I have already able to get KL.
This is the function I used to calculate gamma:
def gamma_random_sample(data_list):
mean = np.mean(data_list)
var = np.var(data_list)
g_alpha = mean * mean / var
g_beta = mean / var
for i in range(len(data_list)):
yield random.gammavariate(g_alpha, 1/g_beta)
Fit two lists into gamma distribution:
actual_grs = [i for i in f.gamma_random_sample(actual_population_distribution)]
sample_grs = [i for i in f.gamma_random_sample(sample_population_distribution)]
This is the code I used to calculate KL:
kl = np.sum(scipy.special.kl_div(actual_grs, sample_grs))

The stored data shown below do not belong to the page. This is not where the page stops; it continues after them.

Relaxed structures from a DFT study of Mn on Ga's site at the inversion domain boundary of the type IDB* on (10-10) in GaN (P63mc)

They can include metastable forms and reference structures, such as a clean host or a free molecule. Learned potentials proposed many of the starting structures, and made any amorphous part.

A guest at one site (Ga143MnN144, charge -1, net moment 5 μB), relaxed in r2SCAN:
288
Lattice="9.551 0 0 0 10.3685 0 0 0 33.1744" pbc="T T T"
N 3.192 3.195 0.845
N 6.358 3.195 0.845
N -0.001 3.196 0.863
Ga 0 5.147 0.879
Ga 3.182 5.144 0.878
Ga 6.368 5.144 0.878
N 0 8.387 0.867
N 3.186 8.384 0.866
N 6.364 8.384 0.866
Ga 0 10.342 0.884
Ga 3.183 10.339 0.88
Ga 6.367 10.339 0.88
N 1.595 0.605 1.788
N 4.775 0.609 1.789
N 7.955 0.605 1.788
Ga 1.599 2.566 1.799
Ga 4.775 2.566 1.795
Ga 7.951 2.566 1.799
N 1.591 5.798 1.777
N 4.775 5.788 1.79
N 7.959 5.798 1.777
Ga 1.593 7.742 1.79
Ga 4.775 7.741 1.795
Ga 7.957 7.742 1.79
N 1.676 3.238 3.575
N 4.775 3.194 3.632
N 7.874 3.238 3.575
Ga 1.598 5.148 3.63
Ga 4.775 5.142 3.639
Ga 7.952 5.148 3.63
N 1.602 8.366 3.623
N 4.775 8.387 3.627
N 7.948 8.366 3.623
Ga 1.583 10.329 3.64
Ga 4.775 10.343 3.637
Ga 7.967 10.329 3.64
Ga 3.174 2.561 4.532
Ga 6.376 2.561 4.532
Ga 0 7.744 4.542
Ga 3.186 7.738 4.542
Ga 6.364 7.738 4.542
N -0.001 0.493 4.554
N 3.183 0.603 4.55
N 6.367 0.603 4.55
Mn -0.001 2.554 4.557
N -0.001 5.791 4.552
N 3.191 5.797 4.556
N 6.359 5.797 4.556
N 3.183 3.203 6.392
N 6.367 3.203 6.392
Ga 0 5.15 6.408
Ga 3.182 5.146 6.394
Ga 6.368 5.146 6.394
N 0 8.374 6.4
N 3.186 8.396 6.387
N 6.365 8.396 6.387
Ga 0 10.326 6.39
Ga 3.179 10.342 6.395
Ga 6.371 10.341 6.395
N 0 3.25 6.516
N 1.591 0.588 7.292
N 4.775 0.593 7.285
N 7.959 0.588 7.292
Ga 1.585 2.579 7.282
Ga 4.775 2.575 7.267
Ga 7.965 2.579 7.282
N 1.602 5.791 7.284
N 4.775 5.777 7.284
N 7.948 5.791 7.284
Ga 1.595 7.759 7.27
Ga 4.775 7.757 7.266
Ga 7.955 7.759 7.27
Ga 1.593 0.651 9.226
Ga 4.775 0.656 9.222
Ga 7.957 0.651 9.226
N 1.602 2.624 9.25
N 4.775 2.636 9.228
N 7.948 2.624 9.25
Ga 1.593 5.837 9.219
Ga 4.775 5.837 9.221
Ga 7.957 5.837 9.219
N 1.593 7.821 9.229
N 4.775 7.818 9.224
N 7.957 7.821 9.229
N 0 0.022 10.124
N 3.187 0.022 10.124
N 6.363 0.022 10.124
Ga 0 3.259 10.092
Ga 3.186 3.262 10.105
Ga 6.364 3.262 10.105
N 0 5.207 10.116
N 3.184 5.208 10.121
N 6.366 5.208 10.121
Ga 0 8.448 10.097
Ga 3.185 8.448 10.098
Ga 6.366 8.448 10.098
Ga -0.001 5.859 11.948
Ga 0 0.679 11.952
Ga 3.184 0.677 11.953
Ga 6.366 0.677 11.953
N 0 2.628 11.958
N 3.187 2.627 11.964
N 6.363 2.627 11.964
Ga 3.184 5.861 11.952
Ga 6.367 5.861 11.952
N 0 7.809 11.955
N 3.184 7.811 11.956
N 6.366 7.811 11.956
N 1.591 0.034 12.873
N 4.775 0.034 12.875
N 7.959 0.034 12.873
Ga 1.591 3.264 12.863
Ga 4.775 3.265 12.87
Ga 7.959 3.263 12.863
N 1.591 5.218 12.872
N 4.775 5.219 12.874
N 7.959 5.218 12.872
Ga 1.591 8.448 12.861
Ga 4.775 8.448 12.863
Ga 7.959 8.448 12.861
Ga 1.591 0.675 14.704
Ga 4.775 0.675 14.706
Ga 7.959 0.675 14.704
N 1.591 2.628 14.712
N 4.775 2.628 14.716
N 7.959 2.628 14.712
Ga 1.591 5.859 14.703
Ga 4.775 5.86 14.705
Ga 7.959 5.859 14.703
N 1.591 7.812 14.71
N 4.775 7.813 14.711
N 7.959 7.812 14.71
N 0 0.036 15.628
N 3.183 0.036 15.629
N 6.367 0.036 15.629
Ga 0 3.267 15.622
Ga 3.182 3.267 15.623
Ga 6.368 3.267 15.623
N 0 5.221 15.627
N 3.183 5.221 15.628
N 6.367 5.221 15.628
Ga 0 8.451 15.621
Ga 3.183 8.451 15.622
Ga 6.367 8.451 15.622
Ga 0 0.675 17.461
Ga 3.183 0.675 17.462
Ga 6.367 0.675 17.462
N 0 2.629 17.465
N 3.183 2.629 17.466
N 6.367 2.629 17.466
Ga 0 5.86 17.46
Ga 3.183 5.86 17.461
Ga 6.367 5.86 17.461
N 0 7.813 17.464
N 3.183 7.813 17.465
N 6.367 7.813 17.465
N 1.591 0.037 18.383
N 4.775 0.037 18.383
N 7.959 0.037 18.383
Ga 1.591 3.268 18.379
Ga 4.775 3.268 18.379
Ga 7.959 3.268 18.379
N 1.591 5.221 18.382
N 4.775 5.221 18.382
N 7.959 5.221 18.382
Ga 1.591 8.452 18.378
Ga 4.775 8.452 18.378
Ga 7.959 8.452 18.378
Ga 1.591 0.674 20.221
Ga 4.775 0.674 20.221
Ga 7.959 0.674 20.221
N 1.591 2.628 20.219
N 4.775 2.628 20.219
N 7.959 2.628 20.219
Ga 1.591 5.858 20.22
Ga 4.775 5.858 20.22
Ga 7.959 5.858 20.22
N 1.591 7.813 20.219
N 4.775 7.813 20.219
N 7.959 7.813 20.219
N 0 0.037 21.137
N 3.183 0.037 21.137
N 6.367 0.037 21.137
Ga 0 3.271 21.13
Ga 3.183 3.271 21.13
Ga 6.367 3.271 21.13
N 0 5.221 21.137
N 3.183 5.221 21.137
N 6.367 5.221 21.137
Ga 0 8.455 21.13
Ga 3.183 8.455 21.13
Ga 6.367 8.455 21.13
Ga 0 0.673 22.986
Ga 3.183 0.673 22.986
Ga 6.367 0.673 22.986
N -0.001 2.618 22.968
N 3.183 2.618 22.969
N 6.367 2.618 22.969
Ga 0 5.858 22.986
Ga 3.183 5.858 22.986
Ga 6.367 5.858 22.986
N -0.001 7.802 22.969
N 3.183 7.802 22.969
N 6.367 7.802 22.969
N 1.591 0.044 23.864
N 4.775 0.044 23.865
N 7.959 0.044 23.864
Ga 1.591 3.248 23.858
Ga 4.775 3.247 23.858
Ga 7.959 3.248 23.858
N 1.591 5.229 23.864
N 4.775 5.229 23.864
N 7.959 5.229 23.864
Ga 1.591 8.431 23.859
Ga 4.775 8.431 23.859
Ga 7.959 8.431 23.859
N 1.591 3.18 25.799
N 4.775 3.179 25.799
N 7.959 3.18 25.799
Ga 1.591 5.161 25.814
Ga 4.775 5.161 25.814
Ga 7.959 5.161 25.814
N 1.591 8.364 25.801
N 4.775 8.364 25.801
N 7.959 8.364 25.801
Ga 1.591 10.345 25.815
Ga 4.775 10.345 25.815
Ga 7.959 10.345 25.815
N -0.001 0.607 26.696
N 3.183 0.607 26.695
N 6.367 0.607 26.695
Ga -0.001 2.552 26.686
Ga 3.182 2.552 26.685
Ga 6.368 2.552 26.685
N -0.001 5.792 26.696
N 3.183 5.792 26.695
N 6.367 5.792 26.695
Ga -0.001 7.736 26.689
Ga 3.183 7.736 26.688
Ga 6.367 7.736 26.688
N -0.001 3.191 28.525
N 3.182 3.19 28.523
N 6.368 3.19 28.523
Ga 0 5.14 28.544
Ga 3.183 5.14 28.543
Ga 6.367 5.14 28.543
N -0.001 8.375 28.529
N 3.183 8.375 28.528
N 6.367 8.375 28.528
Ga -0.001 10.325 28.545
Ga 3.183 10.324 28.544
Ga 6.367 10.324 28.544
N 1.591 0.6 29.447
N 4.775 0.599 29.444
N 7.959 0.6 29.447
Ga 4.775 2.554 29.445
N 1.592 5.785 29.446
N 4.775 5.785 29.444
N 7.958 5.785 29.446
Ga 1.591 2.555 29.452
Ga 7.959 2.555 29.452
Ga 1.591 7.739 29.455
Ga 4.775 7.739 29.453
Ga 7.959 7.739 29.455
N 1.591 3.194 31.28
N 4.775 3.194 31.269
N 7.959 3.194 31.28
Ga 1.592 5.146 31.297
Ga 4.775 5.146 31.294
Ga 7.958 5.146 31.297
N 1.591 8.378 31.285
N 4.775 8.377 31.282
N 7.959 8.378 31.285
Ga 1.591 10.332 31.297
Ga 4.775 10.33 31.294
Ga 7.959 10.332 31.297
N -0.001 0.604 32.203
N 3.184 0.602 32.201
N 6.366 0.602 32.201
Ga 0 2.558 32.215
Ga 3.187 2.556 32.204
Ga 6.363 2.556 32.204
N 0 5.788 32.201
N 3.185 5.788 32.202
N 6.365 5.788 32.202
Ga 0 7.741 32.216
Ga 3.184 7.74 32.213
Ga 6.366 7.74 32.213

A guest at one site (Ga143MnN144, charge -1, net moment 5 μB), relaxed in r2SCAN:
288
Lattice="9.551 0 0 0 10.3685 0 0 0 33.1744" pbc="T T T"
N 3.194 3.204 0.863
N 6.368 3.196 0.867
N 9.541 3.204 0.863
Ga 3.187 5.148 0.875
Ga 6.368 5.149 0.88
Ga 9.548 5.148 0.875
N 0 8.379 0.864
N 3.184 8.379 0.864
N 6.368 8.381 0.868
Ga 0.009 10.34 0.869
Ga 3.176 10.34 0.869
Ga 6.368 10.335 0.88
N 1.592 0.645 1.673
N 4.776 0.602 1.787
N 7.959 0.602 1.787
Ga 1.592 2.553 1.782
Ga 4.775 2.553 1.793
Ga 7.961 2.553 1.793
N 1.592 5.77 1.777
N 4.777 5.793 1.79
N 7.958 5.793 1.79
Ga 1.592 7.732 1.8
Ga 4.772 7.748 1.795
Ga 7.963 7.748 1.795
N 1.592 3.197 3.629
N 4.783 3.203 3.624
N 7.952 3.203 3.624
Ga 4.779 5.148 3.634
Ga 7.956 5.148 3.634
Ga 1.592 5.154 3.634
N 1.592 8.266 3.629
N 4.776 8.377 3.631
N 7.959 8.377 3.631
Mn 1.592 10.329 3.627
Ga 4.767 10.34 3.645
Ga 7.969 10.34 3.645
Ga 3.191 2.546 4.545
Ga 6.368 2.54 4.536
Ga 9.544 2.546 4.545
Ga 0.007 7.725 4.537
Ga 3.177 7.725 4.537
Ga 6.368 7.741 4.538
N 3.27 0.641 4.609
N 6.368 0.596 4.551
N 9.466 0.641 4.609
N 3.194 5.767 4.56
N 6.368 5.789 4.555
N 9.541 5.767 4.56
N 0 3.207 6.401
N 3.184 3.207 6.401
N 6.368 3.197 6.388
Ga 3.185 5.144 6.4
Ga 6.368 5.143 6.395
Ga 9.55 5.144 6.4
N 3.187 8.385 6.389
N 6.368 8.387 6.387
N 9.548 8.385 6.389
Ga 3.192 10.337 6.392
Ga 6.368 10.336 6.395
Ga 9.543 10.337 6.392
N 1.592 0.585 7.293
N 4.785 0.581 7.312
N 7.95 0.581 7.312
Ga 1.592 2.564 7.267
Ga 4.775 2.559 7.269
Ga 7.96 2.559 7.269
N 1.592 5.78 7.284
N 4.779 5.775 7.287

The code above does not produce any errors.
But I suspect the way I did for gamma is wrong because of np.mean/var
to get mean and variance.
Indeed, the number is different to:
mean, var, skew, kurt = gamma.stats(fit_alpha, loc = fit_loc, scale = fit_beta, moments = 'mvsk')
if I use this way.
By using "mean, var, skew, kurt = gamma.stats(fit_alpha, loc = fit_loc, scale = fit_beta, moments = 'mvsk')
", I will get a KL value way larger than 1 so both two ways are invalid for getting a correct KL.
What do I miss?